Melt-processed poly (vinyl alcohol)/corn starch/nanocellulose composites with improved mechanical properties.

Abstract

This study describes the fabrication of biodegradable poly(vinyl alcohol) (PVA) composites reinforced with corn starch (CS) and cellulose nanofibrils (CNFs) via melt-processing. Regulation of the hydrogen bonding network within the composite system broadened the processing window substantially to 131.46 °C and enhanced thermoplasticity. Infrared and Raman spectroscopic analyses confirmed disruption of intra- and inter-molecular hydrogen bonds in PVA and the concurrent formation of new hydrogen bonds among PVA, CS, and CNFs.
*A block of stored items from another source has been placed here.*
Computed values

- Cr2TiV2O10 (P21/c), temperature: 300: Boltzmann equation in r²SCAN+U mean width of the phonons, as a share of their frequency, at 300 K by the Boltzmann equation in r2SCAN+U 0.99 %, share of the lattice thermal conductivity that is tunnelling between modes at 300 K by the Boltzmann equation in r2SCAN+U 4.84 %
- ordered W0.5Mo0.5O2 (I4_1md, #109), temperature: 300: Boltzmann equation in r²SCAN+U mean width of the phonons, as a share of their frequency, at 300 K by the Boltzmann equation in r2SCAN+U 0.82 %, share of the lattice thermal conductivity that is tunnelling between modes at 300 K by the Boltzmann equation in r2SCAN+U 1.59 %
- AlTiCl6 (P-31m, #162), temperature: 300, grain: 20: Boltzmann equation in r²SCAN+U+rVV10 mean width of the phonons, as a share of their frequency, at 300 K by the Boltzmann equation in r2SCAN+U 5.08 %, share of the lattice thermal conductivity that is tunnelling between modes at 300 K by the Boltzmann equation in r2SCAN+U 3.89 %
- NiPd4O5 (Ama2, #40), temperature: 300: Boltzmann equation in r²SCAN+U mean width of the phonons, as a share of their frequency, at 300 K by the Boltzmann equation in r2SCAN+U 0.49 %, share of the lattice thermal conductivity that is tunnelling between modes at 300 K by the Boltzmann equation in r2SCAN+U 1.57 %
- FeSnO3F (Amm2, #38), temperature: 300, grain: 20: Boltzmann equation in r²SCAN+U mean width of the phonons, as a share of their frequency, at 300 K by the Boltzmann equation in r2SCAN+U 1.57 %, share of the lattice thermal conductivity that is tunnelling between modes at 300 K by the Boltzmann equation in r2SCAN+U 1.88 %
- K3FeO4 (P2_12_12_1, #19), temperature: 300: Boltzmann equation in r²SCAN+U mean width of the phonons, as a share of their frequency, at 300 K by the Boltzmann equation in r2SCAN+U 19 %
- CuNiO2 (C2/m, #12), temperature: 300: Boltzmann equation in r²SCAN+U mean width of the phonons, as a share of their frequency, at 300 K by the Boltzmann equation in r2SCAN+U 1.36 %, share of the lattice thermal conductivity that is tunnelling between modes at 300 K by the Boltzmann equation in r2SCAN+U 0.67 %
- NiAs2O6 (P-31m, #162), temperature: 300: Boltzmann equation in r²SCAN+U mean width of the phonons, as a share of their frequency, at 300 K by the Boltzmann equation in r2SCAN+U 0.84 %, share of the lattice thermal conductivity that is tunnelling between modes at 300 K by the Boltzmann equation in r2SCAN+U 1.06 %
- CuZn4O5 (I-4), temperature: 300: Boltzmann equation in r²SCAN+U mean width of the phonons, as a share of their frequency, at 300 K by the Boltzmann equation in r2SCAN+U 4.10 %, share of the lattice thermal conductivity that is tunnelling between modes at 300 K by the Boltzmann equation in r2SCAN+U 9.00 %
- MgCoMnF6 (P4_2nm, #102), temperature: 300: Boltzmann equation in r²SCAN+U mean width of the phonons, as a share of their frequency, at 300 K by the Boltzmann equation in r2SCAN+U 2.30 %, share of the lattice thermal conductivity that is tunnelling between modes at 300 K by the Boltzmann equation in r2SCAN+U 9.72 %
- Co3Mn7O11 (P2_1, #4), temperature: 300: Boltzmann equation in r²SCAN+U mean width of the phonons, as a share of their frequency, at 300 K by the Boltzmann equation in r2SCAN+U 2.90 %, share of the lattice thermal conductivity that is tunnelling between modes at 300 K by the Boltzmann equation in r2SCAN+U 25.89 %
- Ni2Al2Ge2O9 (P-3c1), temperature: 300: Boltzmann equation in r²SCAN+U mean width of the phonons, as a share of their frequency, at 300 K by the Boltzmann equation in r2SCAN+U 1.12 %, share of the lattice thermal conductivity that is tunnelling between modes at 300 K by the Boltzmann equation in r2SCAN+U 4.19 %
Calculated properties

Crystal, Symmetry, Functional, Lattice parameter c [Å], Mass density [g/cm³], ⟨d_NN⟩ [Å], Mean nearest-neighbour (NN) distance of sulfur for a coordination number of 2 [Å], experiment
S, C2, PBE+D3(BJ), 4.411, 2.233, 2.077, 2.077, "S (phase not stated): density 2 g/cm³ (293 K, roll sulfur)"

At loadings of 10 wt% CS and 10 wt% CNFs, the composites achieved a tensile strength of 28.19 MPa, a modulus of 1572.54 MPa, and an elongation at break of 10.72%. The approach offers a pathway for producing complex three-dimensional PVA articles by melt-processing and may be applicable to improving the mechanical performance of other biodegradable polymer systems.

Mechanism

During melt-processing, existing intra- and inter-molecular hydrogen bonds in PVA are disrupted, and new hydrogen bonds form among PVA, corn starch, and cellulose nanofibrils, thereby widening the processing window and improving mechanical properties.